Your assignment:
Find the lines below in which the string "conduction" occurs. Copy each one.

======

Computed values

Experimentally, YTaO4 (P2/c) has a volume of 12.21 Å³/atom (diffraction).
Task: estimate the DFT (r2SCAN) result for M-YTaO4 (C2/c).
Answer: volume 12 Å^3/atom

Task: estimate the DFT (r2SCAN) result for the (001) surface plane of tantalum molybdenum oxide Ta2MoO6 (No. 136) (4.3 Å film).
Answer: nearest-neighbor distance averaged over all atoms 1.957 Å, film thickness (nucleus to nucleus) 2.646 Å and closest atom–atom distance 1.954 Å

Q: What does r2SCAN+D4 give for a neutral phosphorus vacancy (site 2 of 3) in Ga5AlP3Sb3 (No. 25) (24-atom cell, from the pure elements) (remark: doubtful: it includes the strain energy of another functional's geometry)?
A: The ΔE_f is 3.5 eV.

Task: estimate the MS0 result for a neutral silicon vacancy (next to 4 Ge) in Si4CGe3 (No. 25) (32-atom cell, from the pure elements) (remark: doubtful: it includes the strain energy of another functional's geometry).
Answer: ΔE_f 2.4 eV

Task: estimate the hybrid DFT (HSE06) result for phosphorus-site sulfur (next to 3 Al and 1 In) in ordered In0.25Al0.75P0.75As0.25 (No. 38) (1 in 12).
Answer: calculated maximum bandgap in the neighbourhood of the Fermi energy 1.556 eV and calculated E_LUMO − E_HOMO 0.000 eV

Q: What does rVV10 give for a 2D sheet of gallium sulfide GaS2 (No. 2) (3 layers)?
A: The conduction-band effective mass is 0.37 m_0.

Task: estimate the DFT (r2SCAN) result for ordered Mg0.25Zn0.75Se0.75Te0.25(11-20) (No. 160) (10.3 Å film).
Answer: EA 3.5 eV

Measurements on InAs0.5Sb0.5 (alloy, zinc blende, F-43m) find a band gap of 0.11 eV (film, 5 K, magneto-infrared transmission).
Q: What does HSEsol give for ordered InAs0.5Sb0.5(110) (No. 26) (7.7 Å film)?
A: The calculated smallest direct gap is 1.304 eV.

Q: What does DFT (PBEsol) give for aluminum-site indium in intermetallic Sr2Pd4Zn3Al (No. 115) (1 in 4)?
A: The substitutional energy is 0.3 eV.

Task: estimate the hybrid DFT (HSE06) result for ordered Na0.5Li0.5S (No. 119).
Answer: conduction-band effective mass 0.55 m_0

Task: estimate the DFT (r2SCAN) result for a neutral palladium vacancy in intermetallic Pd2AuZn6 (No. 189) (27-atom cell).
Answer: average outward displacement of the defect's nearest neighbors -0.075 Å and greatest distance moved by any host atom 0.225 Å

Task: estimate the optB86b-vdW result for a (100)-oriented film of intermetallic Pt4In (about 9 Å thick ({310} on the underlying cubic axes), with Ni for the outermost Pt).
Answer: workfunction 4.9 eV

Task: estimate the PET-OMAD-S (machine-learned potential) result for a neutral K interstitial in KLiHgF6 (P312) (27-atom cell, from the pure elements).
Answer: ΔE_f -5.1 eV

Q: What does r2SCAN+D3(BJ)-ATM give for a neutral native vanadium interstitial in tantalum niobium vanadium carbide Ta6NbVC4 (No. 156) (48-atom cell, from the pure elements) (remark: doubtful: it includes the strain energy of another functional's geometry)?
A: The ΔE_f is 3.3 eV.

Task: estimate the hybrid DFT (HSE06) result for a neutral copper-on-zinc antisite in intermetallic PdCuZn2 (No. 123) (32-atom cell).
Answer: average DOS within approximately ±0.4 eV of the Fermi level 0.274 states/eV per atom

Q: What does hybrid DFT (HSE06) give for the (110) surface of SrWO4 (Cmc21) (7.5 Å film)?
A: The ionisation energy is 6.8 eV.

======

Answer box:
A: The conduction-band effective mass is 0.37 m_0.
Answer: conduction-band effective mass 0.55 m_0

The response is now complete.